EXCERPTED PASSAGE:
________________
You can take your bicycle with you on most Suburban, Regional, Direct and Inter-regional trains in Italy. Look for the bicycle symbol in the timetable.
Sometimes they have special offers allowing you to take your bicycle for free on certain lines and certain dates (look for the posters at stations, in bicycle shops and at the Ciclobby office in Milan), but in general you have to buy an extra ticket for your bicycle. This costs EUR 3,50 and is valid for 24 hours from the time you have validated it by sticking it into the yellow "Convalida" machine at the station.
Your own ticket is only valid for six hours, but the idea is that if you are making two or more trips within 24 hours you can use the same bicycle ticket for both or all of them.
These bicycle tickets are not available through the blue ticket machines, so to get one you have to go to a ticket window and buy one from a real person, which in my experience is no problem and doesn't take very long. (No guarantee on that, however! I didn't try it during the rush hours.)
If by any chance you are going on a short train trip that costs less than EUR 3,50 to begin with, and you know you only want to take your bike with you on that one trip, you can simply buy a second ticket for your bicycle for the same price as yours (from the ticket machine, for instance), but in that case both tickets, yours and the bicycle's will only be valid for six hours from the time you have validated them.
________________
TASK TO COMPLETE:
According to the passage about taking bicycles on trains in Italy, how long does the EUR 3,50 bicycle ticket stay valid once it has been validated?

DATASET EXTRACT:
________________
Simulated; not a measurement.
{"formula": "Pd8Sn2As", "space_group": "P4/mmm", "property": "plasma frequency and Fermi velocity", "method": {"name": "r²SCAN", "program": "The DFT code and BoltzTraP2 26.3.1", "known_error": "In our tests on 28 metals, its plasma frequencies missed the measured ones by 13% in the median and were mostly too high, most of all in the magnets Fe and FeSn, at 1.7 and 2.6 times the measured."}, "notes": ["BoltzTraP2 interpolated the bands from 288 irreducible k-points. The sums over the Fermi surface are at 300 K, without spin–orbit coupling. The plasma frequency is Drude's, unscreened. All electrons are taken to have one mean free path λ, which isn't calculated. Correlations that make electrons heavier are left out."], "values": {"plasma_frequency_eV": 3.22, "rms_fermi_velocity_1e5_m_per_s": 3.8, "resistivity_times_mean_free_path_1e-16_ohm_m2": 20.5, "lowest_plasma_frequency_eV": 3.14, "highest_plasma_frequency_eV": 3.26, "resistivity_times_mean_free_path_along_best_axis_1e-16_ohm_m2": 19.8, "resistivity_times_mean_free_path_along_worst_axis_1e-16_ohm_m2": 22.2}, "structure": {"cell": {"a": 4.021, "c": 10.98}, "sites": [["Pd", "2e", 0, 0.5, 0.5], ["Pd", "2g", 0, 0, 0.3192], ["Pd", "4i", 0, 0.5, 0.1364], ["Sn", "2h", 0.5, 0.5, 0.3196], ["As", "1a", 0, 0, 0]], "relaxed_in": "r²SCAN", "starting_structure": "a calculated one, made by putting other elements into a structure from the Materials Project or the Crystallography Open Database and relaxing it with the learned potential PET-OMat"}, "ground_state": {"method": "r²SCAN", "program": "dft", "energy_above_hull_meV_per_atom": 0, "magnetic_order": "none"}, "notes_on_the_results": {"notes": ["The plasma frequency is 3.26 eV in the ab plane and 3.14 along c, with a root mean square of 3.22. On their own k-mesh, these sums have 0.44 states per eV and atom at the Fermi level.", "The resistivity times λ is 19.8 × 10⁻¹⁶ Ω m² in the ab plane and 22.2 along c, with a harmonic mean of 20.5."]}, "run_times": {"this_property": ["r²SCAN single point with band energies (11 atoms, 256 k-points, bands at 50 k-points): 19 s on 4 vCPUs (AMD EPYC).", "r²SCAN single point with band energies, 4 runs (11 atoms, 256 k-points): from 11 s (bands at 126 k-points) to 21 s (bands at 320 k-points) on 16 vCPUs (AMD EPYC), summing to 66 s.", "BoltzTraP2, band interpolation and Boltzmann transport, 3 runs (11 atoms): from 5 s (8 bands, 126 irreducible k-points) to 6 s (7 bands, 288 irreducible k-points) on 4 vCPUs (AMD EPYC), summing to 17 s.", "Together these used 20 vCPU-minutes."]}}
________________
RESULT BELOW:
24 hours.